### TASK TO COMPLETE
Use the text on looking up WordNet words and Synsets in code to answer these questions.
(a) What does a Synset represent?
(b) Which class provides methods that return a list of the Synsets that a given Synset points to?
(c) Which method is called to get the depth of a relationship?

IndexWord word = wordnet.getIndexWord(POS.VERB,"run");
Once you have an IndexWord, you can lookup all the Synset objects associated with that word. A Synset represents a concept, and contains the set of words whose meanings are synonymous.
Synset[] senses = word.getSenses();
for (int i = 0; i < senses.length; i++) {
System.out.println(word + ": " + senses[i].getGloss());
}
For simplicity, you might also just ask for the first one.
Synset sense = word.getSense(1);
For any given Synset, you can search for all related Synsets (for any given type of relationship). All the Synsets in WordNet that are related to each other point to each other. The PointerUtils class provides a selection of methods that returns a list of Synsets that a given Synset points to. For example:
PointerTargetNodeList relatedList = PointerUtils.getInstance().getSynonyms(sense);
Once you have that list, you can iterate through it:
Iterator i = relatedList.iterator();
while (i.hasNext()) {
PointerTargetNode related = (PointerTargetNode) i.next();
Synset s = related.getSynset();
System.out.println(s);
}
With two Synsets, you can search for a relationship between them using the RelationshipFinder.
The RelationshipFinder requires that you specify a PointerType. There is a PointerType for each of the semantic relationships described above, i.e.:
PointerType.SYNONYM
PointerType.HYPERNYM
etc.
RelationshipList list = RelationshipFinder.getInstance().findRelationships(synset1, synset2, PointerType.SYNONYM);
if (!list.isEmpty()) {
Relationship rel = (Relationship) list.get(0);
System.out.println(rel);
}
In the above example, a list of Relationship objects is returned. However, for simplicity, only the first relationship is displayed.
Once you have that Relationship object, you can call various methods to learn about that relationship. For example, you can get the depth of that relationship (how many degrees of separation) via getDepth() as well as traverse the links between the Synsets by calling getNodeList().
System.out.println("The depth of this relationship is: " + rel.getDepth());
PointerTargetNodeList nodelist = rel.getNodeList();
Iterator i = nodelist.iterator();
while (i.hasNext()) {
PointerTargetNode related = (PointerTargetNode) i.next();
System.out.println(related.getSynset());
}
14 Responses to “WordNet”

### DATA SHOWN
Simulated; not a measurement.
{"formula": "Ac2MnSnO6", "space_group": "C2/m", "property": "relaxed structure and formation energy", "method": {"name": "r²SCAN+U (U = 1.7 eV on Mn)", "program": "dft", "known_error": "On oxides and halides with a U in our tests, it missed measured formation enthalpies by 0.03 eV per atom and volumes by 1% on average."}, "notes": ["A learned potential took the relaxation's first steps, and DFT finished it. No distortion of lower symmetry was looked for, except any that an order of spins or orbitals brings, so the crystal may be unstable against one.", "The values with spin–orbit coupling rest on a further run, with no atom moved and the spins started along c. All the others leave it out.", "The hull is built from a list of measured and predicted phases of these elements, in the same method. Most of those were relaxed by a learned potential and then loosely by DFT, which in a few left the potential's cell as it was.", "The energies of the metals with a U, and of O₂, F₂ and Cl₂, each have a shift that is fitted to measured formation enthalpies.", "A label such as O1 counts that element's sites, in the structure's order.", "Our list of phases has no other structure of this formula, so none was compared.", "Actinium has no stable isotope, so this crystal is radioactive.", "Its gap is called direct or indirect in the zone of the magnetic cell, which is twice as large as the crystal's primitive cell and folds its bands.", "In our tests on oxides of divalent Mn or Ni, the gap in r²SCAN with a U was mostly too narrow, by up to 1.8 eV.", "r²SCAN+U can choose the wrong magnetic order, or give one to a crystal that really has none."], "values": {"formation_energy_eV_per_atom": -2.934, "energy_above_hull_meV_per_atom": 0, "band_gap_eV": 2.27, "gap_is_direct": true, "least_direct_gap_eV": 2.27, "density_g_per_cm3": 8.53, "volume_Å3_per_atom": 14.08, "magnetic_order": "antiferromagnetic", "kind_of_order_is_decided_in_this_method": true, "net_moment_μB_per_formula_unit": 0.0, "formation_energy_with_spin_orbit_eV_per_atom": -2.928, "band_gap_with_spin_orbit_eV": 2.28, "dimensions_of_bonding": 3, "is_polar": false, "nearest_neighbours_Å": {"Sn–O": 2.06, "Mn–O": 2.15, "Ac–O": 2.48}, "neighbours": {"Mn": "6 O (4 at 2.15 and 2 at 2.19 Å) [MnO₆ octahedron, angles 86 to 94°]", "Ac": "11 O (5 at 2.48 to 2.62 and 6 at 2.96 to 3.28 Å) [1 more O at 3.40 Å]", "Sn": "6 O (4 at 2.06 and 2 at 2.07 Å) [SnO₆ octahedron]", "O1": "1 Sn at 2.07 Å, 1 Mn at 2.19 Å (Sn–O–Mn 152°) and 3 Ac (1 at 2.48 and 2 at 2.96 Å)", "O2": "1 Sn at 2.06 Å, 1 Mn at 2.15 Å (Sn–O–Mn 157°) and 4 Ac (2 at 2.60 to 2.62 and 2 at 3.24 to 3.28 Å)"}, "shortest_distances_of_other_pairs_Å": {"Ac–Sn": 3.54, "Mn–Ac": 3.55}, "lowest_mixture_of_other_formulas": [{"formula": "AcMnO3", "space_group": "R-3c", "share_of_atoms": 0.5, "formation_energy_eV_per_atom": -3.02, "structure_is_by_analogy": true}, {"formula": "Ac2Sn2O7", "space_group": "Fd-3m", "share_of_atoms": 0.412, "formation_energy_eV_per_atom": -2.855, "structure_is_by_analogy": true}, {"formula": "Ac2O3", "space_group": "P-3m1", "share_of_atoms": 0.062, "formation_energy_eV_per_atom": -3.688, "structure_is_from": "the Materials Project"}, {"formula": "Sn", "share_of_atoms": 0.025}], "energy_above_that_mixture_meV_per_atom": -16}, "structure": {"cell": {"a": 10.119, "b": 5.797, "c": 5.882, "beta": 125.28}, "sites": [["Mn", "2a", 0, 0, 0], ["Ac", "4i", 0.2497, 0, 0.7391], ["Sn", "2d", 0, 0.5, 0.5], ["O", "4i", 0.2579, 0, 0.169], ["O", "8j", 0.0508, 0.2534, 0.3083]], "relaxed_in": "r²SCAN+U (U = 1.7 eV on Mn)", "before_relaxation": {"source": "a calculated one from the Alexandria database", "space_group": "C2/m", "cell": {"a": 10.227, "b": 5.85, "c": 5.923, "beta": 125.13}, "sites": [["Mn", "2a", 0, 0, 0], ["Ac", "4i", 0.2498, 0, 0.7363], ["Sn", "2d", 0, 0.5, 0.5], ["O", "4i", 0.2582, 0, 0.1629], ["O", "8j", 0.0554, 0.253, 0.3123]]}}, "notes_on_the_results": {"notes": ["Through its 6 O, Mn shares faces with 6 Ac, edges with 2 Ac, and corners with 6 Sn. Through its 11 O, Ac shares faces with 3 Mn, 4 Ac and 3 Sn, edges with 1 Mn, 2 Ac and 1 Sn, and corners with 10 Ac. Through its 6 O, Sn shares faces with 6 Ac, edges with 2 Ac, and corners with 6 Mn.", "The formation energy is relative to Mn's fitted energy, fcc Ac, grey Sn and O₂'s fitted energy.", "Occupations of the d shells' natural orbitals, out of 1 for each spin, with U = 1.7 eV on Mn: Mn, majority 0.99 × 4, 0.98 and minority 0.10, 0.09, 0.03 × 3."]}, "run_times": {"relaxation_and_ground_state": ["The learned potential PET-OMat, first guess at the structure, which DFT may not use (10 atoms): 10 s on 4 vCPUs (AMD EPYC).", "r²SCAN+U single point, 9 runs (spin-polarised): from 18 s (10 atoms, 48 k-points, light settings) to 39 s (20 atoms, 24 k-points, light settings) on 4 vCPUs (AMD EPYC), summing to 4.1 min.", "r²SCAN+U single point, 3 runs (spin-polarised): from 16 s (10 atoms, 300 k-points) to 62 s (20 atoms, 150 k-points) on 16 vCPUs (AMD EPYC), summing to 1.7 min.", "r²SCAN+U relaxation (10 atoms, 4×4×4 k-mesh, spin-polarised, 7 steps): 40 s on 16 vCPUs (AMD EPYC).", "r²SCAN+U single point with band energies, 3 runs (20 atoms, spin-polarised): from 21 s (24 k-points, bands at 13 k-points) to 56 s (150 k-points, bands at 130 k-points) on 16 vCPUs (AMD EPYC), summing to 1.9 min.", "r²SCAN+U+SOC single point with band energies (20 atoms, 24 k-points, bands at 13 k-points): 2.1 min on 16 vCPUs (AMD EPYC).", "Together these used 2.0 vCPU-hours."]}}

### ANSWER TO THE PROBLEM
(a) A concept
(b) The PointerUtils class
(c) getDepth()